My PhD has too many directories in it.
I have—currently—three parts, and each of those has several chapters. All the chapters have been written independently, so I have a structure which more or less looks like this:
titlepage.tex
thesis.tex
-- 1.part1
|
+- 1.chapter1
|
+-- standalone.tex
+-- title.tex
+-- chapter1.tex
+- 2.chapter2
etc, only with three parts and sensible names. Each of the chapters builds to
a separate pdf with standalone.tex
, but now the Final Thing is upon me and I
needed to write thesis.tex
.
First, I thought of using a jinja2
template to generate it after scanning the
whole directory. This was the right solution, but it was boring, so I abandoned
it.
Then I thought of just \input
ting the files in thesis.tex
. And indeed I
started doing so, but after copy-pasting three or four times my sense of
neatness revolted. “What would Knuth think?” I asked myself. “Why did he give
you a turing-complete language? It wasn’t so you could do all the work with
emacs macros.”

— What the task asks —
Use the text about a PhD thesis in many directories to answer these questions.
1. How many parts does the author currently have?
2. Which template did the author first think of using to generate the thesis file?
3. After how many rounds of copy-pasting did the author's sense of neatness revolt?

— Given material —
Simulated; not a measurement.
{"formula": "MgZnGe", "space_group": "Pnma", "property": "orbital make-up of the electronic states", "method": {"name": "r²SCAN, with Löwdin's projections of the states", "program": "our DFT code", "known_error": "In our tests on 61 crystals, our DFT code and VASP agreed within 0.05 eV on a centre and 1 point on a share nine times in ten, but another choice of orbitals often changes a share by 10 to 60% of itself, and typically moves a centre by 0.1 eV, or by 0.3 for an early metal's d and 0.7 for a metal's p."}, "notes": ["Our DFT code projects the states on free atoms' orbitals, made orthogonal by Löwdin's method, and our own script averages over energy, so counts and shares are approximate.", "A shell's centre is the mean energy of the middle 80% of its filled states, over all its element's atoms, and its marks are the means around their 10% and 90% points. Its count includes its share of the bonds, so a formally empty shell has one too.", "In our tests against measurement (in arXiv:1505.05245 and arXiv:2007.11150), r²SCAN put the d states of Zn and Cd 1.6 to 3.2 eV too high.", "Energies are from the Fermi level, and states are counted down to −17 eV. A shell may have gaps between its marks, so its centre is a mean and needn't be a level. Weight in a distant band can pull a mark far out, and the centre too.", "Densities of states are of both spins, and are converged to about 5%, except beside narrow peaks and in dips. Those at the Fermi level are averaged over about 0.1 eV, so beside a steep edge they take in its tail."], "caution": "Some of these results are doubtful; see the notes after them.", "values": {"filled_shells": {"Zn 3d": {"electrons_per_atom": 10.0, "centre_eV": -8.12, "lower_mark_eV": -8.4, "upper_mark_eV": -7.8}, "Ge 4s": {"electrons_per_atom": 1.7, "centre_eV": -9.14, "lower_mark_eV": -11.0, "upper_mark_eV": -4.1}, "Ge 4p": {"electrons_per_atom": 4.3, "centre_eV": -3.27, "lower_mark_eV": -6.7, "upper_mark_eV": -1.0}}, "states_at_the_fermi_level_per_eV_per_atom": 0.19, "mean_states_per_eV_per_atom_in_ranges_from_the_fermi_level": {"−1.5 to 0 eV": 0.24, "−0.3 to 0 eV": 0.15, "0 to 0.3 eV": 0.2, "0 to 1.5 eV": 0.26}, "shares_at_the_fermi_level_percent": {"Ge 4p": 48, "Ge 4s": 3, "Zn 3d": 2, "the rest": 47}, "states_at_the_fermi_level_per_eV_per_atom_of_its_element": {"Zn 3d": 0.01, "Ge 4s": 0.018, "Ge 4p": 0.28}}, "structure": {"cell": {"a": 6.913, "b": 4.058, "c": 7.538}, "sites": [["Mg", "4c", 0.0351, 0.25, 0.1711], ["Zn", "4c", 0.1307, 0.25, 0.5548], ["Ge", "4c", 0.2536, 0.25, 0.8716]], "relaxed_in": "r²SCAN", "starting_structure": "a calculated one from the Alexandria database"}, "ground_state": {"method": "r²SCAN", "program": "our DFT code", "energy_above_hull_meV_per_atom": 35, "magnetic_order": "none"}, "notes_on_the_results": {"notes": ["Within 1.5 eV of the Fermi level the density of states, per eV and atom and averaged over about 0.1 eV, is highest (0.41) at the lower end of that range. Within 1.5 eV of the Fermi level it is lowest (0.14) at −0.20 eV.", "The rest of the states lies in shells that aren't named, such as most elements' outer s, or in no orbital, as between the atoms. At the Fermi level it is so large that the named shells are a poor description. Most metals' empty p shells aren't projected on, so their neighbours' counts and shares take in part of that weight."]}, "run_times": {"this_property": ["Our DFT code, r²SCAN single point with density of states (12 atoms, 225 k-points, 1,440-point k-mesh for the density of states): 28 s on 16 vCPUs (AMD EPYC)."]}}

— Expected answer —
1. The author currently has three parts.
2. The author first thought of using a jinja2 template.
3. It revolted after three or four times.